We offer a collaborative and forward-thinking work environment where you can leverage cutting-edge cloud technologies and make a tangible impact on our platform's success. If you thrive in a fast-paced environment and are passionate about building resilient systems, we want to hear from you.
Tanggung Jawab
- Design, implement, and maintain highly available, scalable, and fault-tolerant cloud infrastructure on AWS and GCP.
- Develop and manage robust monitoring, alerting, and observability solutions using tools like Prometheus, Grafana, and Datadog.
- Automate operational tasks, deployments, and configuration management using Infrastructure as Code (IaC) tools such as Terraform and Ansible.

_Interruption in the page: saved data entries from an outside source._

DFT results

Compound & Symmetry & System & Method & Remark & Result \\
\hline
theta-Al₂O₃ & - & Hf_Al–Hᵢ complex & hybrid DFT (HSE06) & - & binding energy (positive if they attract) (Fermi level at the valence band's top) -0.55 eV; binding energy (positive if they attract) (Fermi level at mid-gap) -0.55 eV; binding energy (positive if they attract) (Fermi level at the conduction band's bottom) 0.10 eV; binding energy (positive if they attract) (between neutral defects) 3.66 eV \\
alpha-quartz O₂Si & #154 & C_Si–Mg_Si complex & DFT (r2SCAN) & C_Si–Mg_Si(+2) can rearrange into a lower defect; the host may rearrange around C_Si–Mg_Si(+2); C_Si–Mg_Si can rearrange into a lower defect; the host may rearrange around Mg_Si(+1); a lower state of Mg_Si(+1) may be missing & binding energy (positive if they attract) (C_Si(+1) + Mg_Si(+1) → C_Si–Mg_Si(+2)) 1.35 eV \\
baddeleyite (O₂Zr) & - & N_O–Y_Zr complex & PBE0 & N_O–Y_Zr(+6) has rearranged away from the named sites; the host may rearrange around N_O–Y_Zr(+6); N_O–Y_Zr(+6) may not be converged; the host may rearrange around Y_Zr(+1) & binding energy (positive if they attract) (N_O(+5) + Y_Zr(+1) → N_O–Y_Zr(+6)) 1.04 eV \\
monoclinic HfO₂ & - & W_Hf–Oᵢ complex & hybrid DFT (HSE06) & the host may rearrange around W_Hf–O_i(-3) & binding energy (positive if they attract) (W_Hf(-1) + O_i(-2) → W_Hf–O_i(-3)) 0.01 eV \\
wurtzite GaN & - & As_N–Fᵢ complex & hybrid DFT (HSE06) & As_N–F_i can rearrange into a lower defect; F_i can rearrange into a lower defect & binding energy (positive if they attract) (Fermi level at mid-gap) -0.02 eV; binding energy (positive if they attract) (Fermi level at the conduction band's bottom) -0.02 eV; binding energy (positive if they attract) (between neutral defects) 0.73 eV \\
4H-CSi & - & Cl_C–V_C complex & hybrid DFT (HSE06) & - & binding energy (positive if they attract) (Cl_C(+3) + v_C(0) → Cl_C–v_C(+3)) 1.43 eV; binding energy (positive if they attract) (Cl_C(+2) + v_C(0) → Cl_C–v_C(+2)) 2.26 eV \\
bixbyite In2O3 & Ia-3 & Zn on In's site next to a vacancy of O & hybrid DFT (HSE06) & - & binding energy (positive if they attract) (Fermi level at mid-gap) 1.36 eV; binding energy (positive if they attract) (Fermi level at the conduction band's bottom) 1.28 eV; binding energy (positive if they attract) (between neutral defects) 3.07 eV \\
beta-Ga₂O₃ & #12 & S_O–V_O complex & DFT (r2SCAN) & S_O–v_O(+6) may not be converged; the host may rearrange around S_O–v_O(+6); S_O(+4) may not be converged; the host may rearrange around S_O(+4) & binding energy (positive if they attract) (S_O(+4) + v_O(+2) → S_O–v_O(+6)) -1.84 eV \\
diamond cubic Si & - & In_Si–Se_Si complex & DFT (r2SCAN) & - & binding energy (positive if they attract) (In_Si(-1) + Se_Si(+2) → In_Si–Se_Si(+1)) 1.56 eV; binding energy (positive if they attract) (In_Si(-1) + Se_Si(+1) → In_Si–Se_Si(0)) 1.17 eV \\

CdZn3B in P6/mmm, at 6 GPa by PET-MAD-S 1.6 (machine-learned potential) -> atomic volume 14 Å³ per atom
PdZrP2 in P4/nmm, no. 129 by DFT (PBE) -> DOS within ~0.2 eV of E_F 0.531 states/eV per atom
WZ aluminum arsenide, -3% biaxial strain in the (10-10) plane, other dimensions held by AM05 -> min. optical phonon freq. at Γ (imag. as negative) 58.83 cm-1
Ca2CdZnSe4 in P4/mmm, no. 123 by r2SCAN+D4 (remark: doubtful) -> DOS within ~0.2 eV of E_F 0.069 states/eV per atom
When Ni3Sn-type Ti3In is calculated with DFT (r2SCAN), the C*ab is 3, the CIELAB lightness is 77, the CIELAB a* is 2, the yellowness (b*) is 1, the minimum plasma frequency over polarization directions is 1.57 eV and the middle principal plasma frequency normalised by the highest is 0.95.
When HfTiSb [#62] is calculated with DFT (r2SCAN), the C*ab is 3, the CIELAB lightness is 74, the CIELAB a* is 2, the yellowness (b*) is 2, the minimum plasma frequency over polarization directions is 1.39 eV and the middle principal plasma frequency normalised by the highest is 0.88.
We ran DFT (r2SCAN) on Nb8V [I4/mmm] and found that its C*ab is 2, its CIELAB a* is 1, its yellowness (b*) is 1, its minimum plasma frequency over polarization directions is 4.11 eV, its middle principal plasma frequency normalised by the highest is 0.99 and its visible light transmittance of a film 10 nm thick is 21 %.
When MnZn8 [#139] is calculated with DFT (r2SCAN), the C*ab is 2, the CIELAB lightness is 91, the CIELAB a* is 0.00, the yellowness (b*) is 2, the minimum plasma frequency over polarization directions is 3.61 eV and the middle principal plasma frequency normalised by the highest is 0.95.
We ran DFT (r2SCAN) on Zr4Co7Ge6 [#229] and found that its C*ab is 3, its CIELAB lightness is 78, its CIELAB a* is -1, its yellowness (b*) is 3, its minimum plasma frequency over polarization directions is 1.29 eV and its middle principal plasma frequency normalised by the highest is 0.91.
When Ta2V2AuC3 [#194] is calculated with DFT (r2SCAN), the C*ab is 4, the CIELAB lightness is 79, the CIELAB a* is 3, the yellowness (b*) is 2, the minimum plasma frequency over polarization directions is 1.78 eV and the middle principal plasma frequency normalised by the highest is 0.74.
We ran DFT (r2SCAN) on L21 Fe2MnSi and found that its C*ab is 4, its CIELAB lightness is 76, its CIELAB a* is 2, its yellowness (b*) is -4, its minimum plasma frequency over polarization directions is 1.21 eV and its middle principal plasma frequency normalised by the highest is 1.
We ran DFT (r2SCAN) on TiV2N [P4/nmm] and found that its C*ab is 4, its CIELAB lightness is 78, its CIELAB a* is 0.00, its yellowness (b*) is 4, its minimum plasma frequency over polarization directions is 1.93 eV and its middle principal plasma frequency normalised by the highest is 0.91.
When dichromium carbide (Cr2C) [#162] is calculated with DFT (r2SCAN), the C*ab is 1, the CIELAB lightness is 80, the CIELAB a* is 0.00, the yellowness (b*) is 1, the solar-weighted absorptance of a planar surface is 42 % and the visible light transmittance of a film 10 nm thick is 16 %.
When Nb2FeCo3 [#194] is calculated with DFT (r2SCAN), the C*ab is 3, the CIELAB lightness is 83, the CIELAB a* is 0.00, the yellowness (b*) is 3, the minimum plasma frequency over polarization directions is 1.70 eV and the middle principal plasma frequency normalised by the highest is 0.97.
We ran DFT (r2SCAN) on Cr4GeSe8 [#216] and found that its C*ab is 3, its CIELAB lightness is 65, its CIELAB a* is 3, its yellowness (b*) is 0.0, its solar-weighted absorptance of a planar surface is 65 % and its visible light transmittance of a film 10 nm thick is 42 %.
crystal & space group & system & theory & remark & result \\
\hline
MgCdTeSe & Cc, monoclinic & - & r2SCAN & - & volume 30.8 Å³/atom \\
MgFe6P4 & P-6m2 & As substituting for P (6-fold site), 1 in 12 & HSE06 & - & density of states within about 0.4 eV of the Fermi energy 0.286 states/eV per atom \\
MnCN2 & R-3m & P substituting for N, 1 in 16 & r2SCAN & - & net spin magnetization integrated over the cell 0.000 Bohr magnetons; largest on-site spin moment 4.380 Bohr magnetons \\
Sr2PdAl(11-20) surface & R3m, rhombohedral & 4.4 Å thin film & HSE03 & doubtful: it includes the strain energy of another functional's geometry & surface formation energy 0.57 J/m² \\
La2Pd4P3 & I-4m2 & - & PBEsol & - & lowest zone-center optical phonon frequency (negative if imaginary) 66.58 cm⁻¹ \\
TiNiAg & I4mm & - & r2SCAN & - & calculated Eg 0.00 eV \\
ThBrCl & P21/m & sheet, 1 layer & rev-vdW-DF2 & - & WF 4.83 eV \\
RhAu3Cu4 & C2/m & - & PET-MAD-S 1.6 (machine-learned potential) & - & heat of formation -0.01 eV per atom \\
marcasite-type RuP2 & Pnnm & - & MACE-MPA-0 (machine-learned potential) & - & heat of formation -0.63 eV per atom \\
AuAgS4 & P2/c, monoclinic & S-site Se (site 1 of 2), sublattice concentration 1/16 & optB88-vdW & doubtful: it includes the strain energy of another functional's geometry & ΔE_sub 0.20 eV \\
Ti3B4 & Immm, orthorhombic & B-site Br (3-fold site), 12.5% Br doping & PBEsol & - & density of states within about 0.4 eV of the Fermi energy 0.305 states/eV per atom \\
KGeO6I & P312, trigonal & - & PBEsol+D3(BJ) & - & calculated largest gap near EF 2.940 eV; calculated occupied-unoccupied gap 2.940 eV \\
ScHf4Zn5 & P4/mmm, tetragonal & Sc-site Ti, sublattice concentration 1/4 & PBEsol & - & density of states within about 0.4 eV of the Fermi energy 0.585 states/eV per atom; degree of spin polarisation around EF -0.13 %; net spin magnetization integrated over the cell 0.125 Bohr magnetons; largest on-site spin moment 0.085 Bohr magnetons \\
Pt3Ni & R-3m & (11-20) surface, 8.2 Å film & PBEsol & - & density of states within about 0.2 eV of the Fermi energy 1.885 states/eV per atom; degree of spin polarisation around EF -27.93 %; largest on-site spin moment 0.895 Bohr magnetons \\
Cd7ZnSe5Te3 & P3m1 & neutral Cd vacancy (site 5 of 7), 48-atom cell & CAM-B3LYP & doubtful & calculated largest gap near EF 1.240 eV; net spin magnetization integrated over the cell 0.000 Bohr magnetons \\
T2-Ta5B2Si & I4/mcm & neutral B interstitial, 32-atom cell, from the pure elements & PBEsol & - & formation energy 1.96 eV \\
B4PAs2Sb & R3m, rhombohedral & B-site C (next to 4 As), sublattice concentration 1/16 & BEEF-vdW & - & ΔE_sub 2.74 eV \\
PH4Br & P4/nmm, tetragonal & two-dimensional (2D) nanosheet, number of layers: 1 & rVV10 & - & cleavage energy Ecl 0.56 J/m² \\
Co3Pt4Ni & I4/mmm & - & EAM (force field) & without LO-TO splitting & ω_max(Γ) 245 cm⁻¹ \\
MgZrSe2 & P63/mmc, hexagonal & - & LDA & - & calculated Eg 0.25 eV \\
rock-salt CdO & - & - & PBEsol+D3(BJ) & doubtful: the average over energy may be far from the value at the Fermi level itself, and can even change the other way & density of states within about 0.4 eV of the Fermi energy 0.283 states/eV per atom \\
MgYRh & P31m, trigonal & Y-site Hf, sublattice concentration 1/9 & r²SCAN-L & - & density of states within about 0.4 eV of the Fermi energy 0.589 states/eV per atom \\
EuCd2Sb2 & P-3m1 & (0001) surface, 14.9 Å film & LDA & doubtful & density of states within about 0.2 eV of the Fermi energy 0.521 states/eV per atom \\
YRuIrSi2 & I-4m2, tetragonal & - & r2SCAN & - & heat of formation -1.12 eV per atom \\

Computed values

Mg8Zn2Ga (C2/m) by r²SCAN → average QTAIM charge of Mg 1.33 e, average QTAIM charge of Zn -3.61 e, average QTAIM charge of Ga -3.41 e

## amorphous SiO2 with 4.1 OH per nm², reaction O-[C4H12NSi]* + Zr(NMe2)4 → O-Zr(NMe2)3* + [C4H12NSi]NMe2 (Zr(NMe2)4 = tetrakis(dimethylamido)zirconium) at a full inhibitor layer of bis(dimethylamino)dimethylsilane (bound by SiMe2(NMe2)2 + H* → SiC4H12N* + C2H7N; 2.1 per nm²), 1.45 nm² cell, gas at 10 Pa
transition-state theory on ωB97M-V//r2SCAN+rVV10 results
remark: not checked against measurements; an unconfirmed saddle; one patch of a glass that a learned potential made; the slab has a lower form; with estimated vibrations
log10 k_fwd (k_fwd in s⁻¹, adsorbed reactant) at 250 °C: -6.5

## amorphous Si3N4 surface with 4.3 NH2 nm⁻² and 4.3 NH nm⁻², reaction [C4H7O2]* + MoO2Cl2 → Cl* + [C4H7O2]MoO2Cl at a full inhibitor layer of butanoic acid (bound by nPrCOOH + NH2* → C4H7O2* + NH3; 4.3 per nm²), less one molecule per cell,, in-plane cell area 1.16 nm², pressure of the gas 10 Pa
transition-state theory on HSE06-D3(BJ)//r2SCAN+rVV10 results
remark: not checked against measurements; an unconfirmed saddle; its edge-sharing tetrahedra may be unusually reactive; one patch of a glass that a learned potential made; the slab has a lower form; with estimated vibrations
log10 k_fwd (k_fwd in s⁻¹, adsorbed reactant) at 400 °C: 0.6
{"formula": "rhombohedral ZnInGaO4", "sg": "R3m, No. 160", "case": "W substitutional on In, modeled as ordered, 1 x 10^20 defects per cm^3 of charge +3, ignoring phonon scattering by free carriers, mean over all directions", "xc": "r2SCAN + T-matrix and Boltzmann transport", "remark": "this method missed its lab check on dopants that give free carriers; the change in the bonds probably reaches beyond the atoms calculated; the real, disordered material conducts heat much less well", "phonon thermal conductivity at 300 K with the defect's mass mismatch but unchanged force constants [W m-1 K-1]": 22.9}
{"formula": "layered perovskite Sr3Ti2O7 (Ruddlesden-Popper type) with Hf occupying 2 of the Ti sites in every 2 formula units", "case": "lowest arrangement found, stress-free, space group Cc, the ideal Ruddlesden-Popper cell's axes a ≤ b, single domain at 0 K and fixed strain", "xc": "DFT (LDA)", "remark": "the same calculation in r2SCAN+rVV10 missed its lab check; the field probably drives it into or near another form; the cell is polar, so this may be a frozen ferroelectric's response", "b-axis large-signal dielectric constant κ for a ±1 MV/cm field swing": 117, "change in b-axis polarization from 0 to 1 MV/cm, for the stiffer sign of the field [μC/cm²]": 4.35, "energy stored per unit volume in a 1 MV/cm field along the stiffer of the ±b directions [J/cm³]": 2.03, "b-axis polarisation at 1 MV/cm relative to zero field (softer sense) [μC/cm²]": 16.11, "b-axis energy storage density (ESD) at 1 MV/cm in the softer sense [J/cm³]": 8.71}
{"formula": "amorphous In-Ga-Zn oxide (In:Ga:Zn = 2:2:1)", "case": "Ga atom (bonded to 4 O at 1.82 to 1.89 Å), defect-free, quenched sample 5", "xc": "DFT-r2SCAN", "remark": "such values missed their lab check; a learned potential made the glass", "C_Q (e²qQ/h) of ⁷¹Ga [MHz]": 15.2, "ηQ": 0.53}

- Conduct thorough incident response, root cause analysis, and blameless post-mortems to prevent future occurrences.
- Collaborate closely with software engineering teams to improve application performance, reliability, and deployment processes.
- Define and track Service Level Objectives (SLOs) and Service Level Indicators (SLIs) to measure and maintain system reliability.
- Optimize system performance and cost-efficiency across all production environments.
- Participate in an on-call rotation to provide 24/7 support for critical production systems.
Kualifikasi
- Bachelor's degree in Computer Science, Information Technology, or a related field, or equivalent practical experience.
- Minimum of 3-5 years of experience in a Site Reliability Engineering, DevOps, or Systems Administration role.
- Strong hands-on experience with at least one major cloud provider (AWS, GCP, or Azure).
- Proficiency in at least one scripting or programming language (e.g., Python, Go, Bash).
- Deep understanding of containerization and orchestration technologies, specifically Docker and Kubernetes.
- Experience with Infrastructure as Code (IaC) tools like Terraform, CloudFormation, or Pulumi.
- Solid knowledge of Linux system administration, networking (TCP/IP, DNS, HTTP), and distributed systems concepts.
- Experience with monitoring and logging tools such as Prometheus, Grafana, ELK Stack, or Datadog.
- Excellent problem-solving skills and the ability to work effectively under pressure during incidents.